## Document segment

=== Section Start ===

Eva is no ordinary flamenco show and Eva Yerbabuena is no ordinary flamenco dancer. Some spectators might denounce her as an egotistical control-freak, whose coldness fully matches her adoptive name Yerbabuena – Spanish for "mint".

She treats her five supporting dancers like an impersonal corps de ballet for her lengthy solos. And contrary to the traditional spirit of flamenco, she strips them of personality, regimenting them into rigid phalanxes. Even the dialogue between musicians and dancers disappears – the musicians relegated to backing group across the back of the stage and intermittently blotted into darkness by the fancy lighting schemes.

There is no warmth or spontaneity, you might say, which is true. The traditional forms are there – the soleá, the granaína, the tangos – but as performed by the ensemble dancers, they are choreographed to the millimetre, arranged into decorative group patterns and accompanied by elaborate entrances and exits. You might prefer something less formal than this closely integrated theatrical presentation. You might, like me, be particularly unconvinced by the conceit of a prologue and epilogue, featuring Yerbabuena striking slow poses alongside an old phonograph. The show that comes in between is actually her dream – a notion you have to take on trust – in which the dances express a woman's search for independence.

=== Section End ===

## Task
According to the review of the flamenco show Eva, what is it about Yerbabuena's treatment of her supporting dancers that goes "contrary to the traditional spirit of flamenco"? Explain in one to three sentences.

## Dataset excerpt
=== Section Start ===

CdPbSSe in P3m1, on the lattice of CdHgSSe by HISS -> calculated energy gap 1.19 eV
tetragonal HfS in I4_1md, #109, -2% biaxial strain in the (001) plane by MACE-MPA-0+D3(BJ) (machine-learned potential) -> volume per atom 16.5 Å^3/atom
trigonal Se2Te4Zr3 in P-3m1, #164 by r2SCAN+D3(BJ) -> bulk modulus 29 GPa
monoclinic Cd5PbSe6 in C2/m, #12 by PBEsol -> G_Hill 30.27 GPa, VRH-averaged elastic modulus E 78.91 GPa, maximum phonon frequency at Γ (simulation cell) 165.6 cm⁻¹, mixing enthalpy with respect to Fm-3m PbSe and Fm-3m CdSe -9.971 meV per atom, Poisson's ratio (Voigt–Reuss–Hill average) 0.303, longitudinal wave velocity of the polycrystalline aggregate 3.803 km/s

=== Section End ===

## Answer to this exercise
She strips her supporting dancers of personality, regimenting them into rigid phalanxes.